CSE 546, Autumn 2017

Project Ideas

fMRI Brain Imaging

Brain scans were taken of a subject in the process of a word reading task. We want to be able to predict what word the participant is reading based off of the activation patterns in their brain. To do this, we have 218 semantic features for each word in our dictionary (where each feature is a rating from 1-5 answering a question such as "Is it an animal?"). Thus, we can use the fMRI image to predict the semantic features of the word, and then use our dictionary to find our best guess as to which word it is. In this way, we can predict words without ever having seen them in our training set.

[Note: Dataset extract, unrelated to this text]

["Ga", 0.3333, 0.1667, 0.3802], ["Ga", 0.5, 0.5, 0.3802], ["Ga", 0.6667, 0.8333, 0.3802], ["Ga", 0.5, 0.0, 0.3802], ["Ga", 0.6667, 0.3333, 0.3802], ["Ga", 0.8333, 0.6667, 0.3802], ["Ga", 0.8333, 0.1667, 0.3802], ["N", 0.1667, 0.6667, 0.3664], ["N", 0.3333, 1.0, 0.3664], ["N", 0.1667, 0.1667, 0.3664], ["N", 0.3333, 0.5, 0.3664], ["N", 0.5, 0.8333, 0.3664], ["N", 0.5, 0.3333, 0.3664], ["N", 0.6667, 0.6667, 0.3664], ["N", 0.8333, 1.0, 0.3664], ["N", 0.6667, 0.1667, 0.3664], ["N", 0.8333, 0.5, 0.3664], ["N", 0.0, 0.8333, 0.3664], ["N", 1.0, 0.3333, 0.3664], ["H", 0.3333, 1.0, 0.3445], ["H", 0.1667, 0.1667, 0.3445], ["H", 0.3333, 0.5, 0.3445], ["H", 0.5, 0.8333, 0.3445], ["H", 0.6667, 0.6667, 0.3445], ["H", 0.6667, 0.1667, 0.3445], ["H", 0.8333, 0.5, 0.3445], ["H", 0.0, 0.8333, 0.3445], ["H", 1.0, 0.3333, 0.3445], ["Ga", 0.0071, 0.5014, 0.0008], ["Ga", 0.1697, 0.8301, 0.003], ["Ga", 0.0059, 0.9973, 0.9981], ["Ga", 0.1722, 0.3319, 0.0011], ["Ga", 0.338, 0.6679, 1.0], ["Ga", 0.3375, 0.1691, 0.9986], ["Ga", 0.5047, 0.5012, 0.9998], ["Ga", 0.6723, 0.8355, 1.0], ["Ga", 0.5044, 0.0011, 0.9977], ["Ga", 0.6701, 0.3364, 0.9995], ["Ga", 0.8371, 0.6661, 0.0005], ["Ga", 0.8429, 0.1706, 0.0012], ["N", 0.1723, 0.6649, 0.0152], ["N", 0.3394, 0.0022, 0.0126], ["N", 0.1693, 0.1642, 0.0135], ["N", 0.3378, 0.5009, 0.0135], ["N", 0.5052, 0.8377, 0.0135], ["N", 0.5047, 0.3353, 0.0137], ["N", 0.6711, 0.6674, 0.0138], ["N", 0.841, 0.0028, 0.0127], ["N", 0.6712, 0.167, 0.012], ["N", 0.8383, 0.4993, 0.0137], ["N", 0.0027, 0.8315, 0.0146], ["N", 0.006, 0.3337, 0.0149], ["Ga", 0.1674, 0.6659, 0.0565], ["Ga", 0.3351, 0.0013, 0.0553], ["Ga", 0.1667, 0.1657, 0.0555], ["Ga", 0.334, 0.5004, 0.0557], ["Ga", 0.5006, 0.8344, 0.0554], ["Ga", 0.5004, 0.3338, 0.0556], ["Ga", 0.6671, 0.6665, 0.0557], ["Ga", 0.8349, 0.0002, 0.0554], ["Ga", 0.6667, 0.1664, 0.0552], ["Ga", 0.834, 0.5, 0.0557], ["Ga", 0.9997, 0.8332, 0.0561], ["Ga", 0.001, 0.3336, 0.0564], ["N", 0.0, 0.5, 0.0697], ["N", 0.1667, 0.8333, 0.0697], ["N", 0.0, 0.0, 0.0697], ["N", 0.1667, 0.3333, 0.0697], ["N", 0.3333, 0.6667, 0.0697], ["N", 0.3333, 0.1667, 0.0697], ["N", 0.5, 0.5, 0.0697], ["N", 0.6667, 0.8333, 0.0697], ["N", 0.5, 0.0, 0.0697], ["N", 0.6667, 0.3333, 0.0697], ["N", 0.8333, 0.6667, 0.0697], ["N", 0.8333, 0.1667, 0.0697], ["Ga", 0.0, 0.5, 0.1118], ["Ga", 0.1667, 0.8333, 0.1118], ["Ga", 0.0, 0.0, 0.1118], ["Ga", 0.1667, 0.3333, 0.1118], ["Ga", 0.3333, 0.6667, 0.1118], ["Ga", 0.3333, 0.1667, 0.1118], ["Ga", 0.5, 0.5, 0.1118], ["Ga", 0.6667, 0.8333, 0.1118], ["Ga", 0.5, 0.0, 0.1118], ["Ga", 0.6667, 0.3333, 0.1118], ["Ga", 0.8333, 0.6667, 0.1118], ["Ga", 0.8333, 0.1667, 0.1118], ["N", 0.1667, 0.6667, 0.1256], ["N", 0.3333, 1.0, 0.1256], ["N", 0.1667, 0.1667, 0.1256], ["N", 0.3333, 0.5, 0.1256], ["N", 0.5, 0.8333, 0.1256], ["N", 0.5, 0.3333, 0.1256], ["N", 0.6667, 0.6667, 0.1256], ["N", 0.8333, 1.0, 0.1256], ["N", 0.6667, 0.1667, 0.1256], ["N", 0.8333, 0.5, 0.1256], ["N", 0.0, 0.8333, 0.1256], ["N", 1.0, 0.3333, 0.1256], ["Ga", 0.1667, 0.6667, 0.1677], ["Ga", 0.3333, 1.0, 0.1677], ["Ga", 0.1667, 0.1667, 0.1677], ["Ga", 0.3333, 0.5, 0.1677], ["Ga", 0.5, 0.8333, 0.1677], ["Ga", 0.5, 0.3333, 0.1677], ["Ga", 0.6667, 0.6667, 0.1677], ["Ga", 0.8333, 1.0, 0.1677], ["Ga", 0.6667, 0.1667, 0.1677], ["Ga", 0.8333, 0.5, 0.1677], ["Ga", 0.0, 0.8333, 0.1677], ["Ga", 1.0, 0.3333, 0.1677], ["N", 0.0, 0.5, 0.1814], ["N", 0.1667, 0.8333, 0.1814], ["N", 0.0, 0.0, 0.1814], ["N", 0.1667, 0.3333, 0.1814], ["N", 0.3333, 0.6667, 0.1814], ["N", 0.3333, 0.1667, 0.1814], ["N", 0.5, 0.5, 0.1814], ["N", 0.6667, 0.8333, 0.1814], ["N", 0.5, 0.0, 0.1814], ["N", 0.6667, 0.3333, 0.1814], ["N", 0.8333, 0.6667, 0.1814], ["N", 0.8333, 0.1667, 0.1814], ["Ga", 0.0, 0.5, 0.2236], ["Ga", 0.1667, 0.8333, 0.2236], ["Ga", 0.0, 0.0, 0.2236], ["Ga", 0.1667, 0.3333, 0.2236], ["Ga", 0.3333, 0.6667, 0.2236], ["Ga", 0.3333, 0.1667, 0.2236], ["Ga", 0.5, 0.5, 0.2236], ["Ga", 0.6667, 0.8333, 0.2236], ["Ga", 0.5, 0.0, 0.2236], ["Ga", 0.6667, 0.3333, 0.2236], ["Ga", 0.8333, 0.6667, 0.2236], ["Ga", 0.8333, 0.1667, 0.2236], ["N", 0.1667, 0.6667, 0.2373], ["N", 0.3333, 1.0, 0.2373], ["N", 0.1667, 0.1667, 0.2373], ["N", 0.3333, 0.5, 0.2373], ["N", 0.5, 0.8333, 0.2373], ["N", 0.5, 0.3333, 0.2373], ["N", 0.6667, 0.6667, 0.2373], ["N", 0.8333, 1.0, 0.2373], ["N", 0.6667, 0.1667, 0.2373], ["N", 0.8333, 0.5, 0.2373], ["N", 0.0, 0.8333, 0.2373], ["N", 1.0, 0.3333, 0.2373], ["H", 0.3333, 1.0, 0.2593], ["H", 0.1667, 0.1667, 0.2593], ["H", 0.3333, 0.5, 0.2593], ["H", 0.5, 0.8333, 0.2593], ["H", 0.6667, 0.6667, 0.2593], ["H", 0.6667, 0.1667, 0.2593], ["H", 0.8333, 0.5, 0.2593], ["H", 0.0, 0.8333, 0.2593], ["H", 1.0, 0.3333, 0.2593], ["O", 0.2586, 0.2992, 0.6832], ["Hf", 0.3468, 0.8524, 0.6613], ["O", 0.7751, 0.8454, 0.8323], ["O", 0.1703, 0.4672, 0.8626], ["O", 0.5826, 0.0293,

Data: fmri.zip (See 3.3.3 of this homework from last quarter's Big Data class for a description of the dataset
Task: Given an image and two candidate words, predict which of those words was being read by the subject.
Background: CMU Background

Job Salary Prediction

This is another task taken from a Kaggle competition. Given an advertisement for a job opening, the goal is to predict the starting salary for the job being posted. Much of the data about the ads is unstructured text (like the ad content itself), but some structured data is given as well. A tree of the geographic relationships between the job locations is also provided. This task is similar to the running example in lecture of predicting starting salary, and has real-world usefulness to the company that posted the problem.

Data: Kaggle Dataset
Task: Predict a salary from a job posting
Background: Kaggle Description

Eigenfaces

The goal of this task is to learn how to recognize faces. We have a set of pictures of 20 people in various directions and expressions, some of which have sunglasses. One major problem with image data is that our input features are individual pixels, which are high-dimensional but not terribly meaningful in isolation. Using PCA, we can decompose our images into eigenvectors, which are linear combinations of pixels (nicknamed "eigenfaces"). Students can explore different classification tasks, from determining the presence of sunglasses to identifying individuals.

Data: Faces Directory
Task: Classify images of faces
Background: .PGM format specification

Student Performance Prediction

Predict student performance on mathematical problems from logs of student interaction. Create a model that deals with challenges of sparsity, temporality, and selection bias. This project was the KDD Cup 2010.

Data: Kdd cup 2010
Task: Predict student performance
Background: Kdd cup 2010

Noisy data

Explore solutions to high dimensionality and irrelevant features. This dataset contains features from a bag-of-words model for Reuters news articles. There are 20,000 features, half of which were added solely to make learning harder. Determine whether each article is about a particular topic.

Data: Dexter dataset
Task: Classify documents into topics.
Background: Dexter description

Coordinate Descent

Examine ways to smartly choose coordinates to update. One possibility is clustering. This project could potentially present some theory to motivate an approach.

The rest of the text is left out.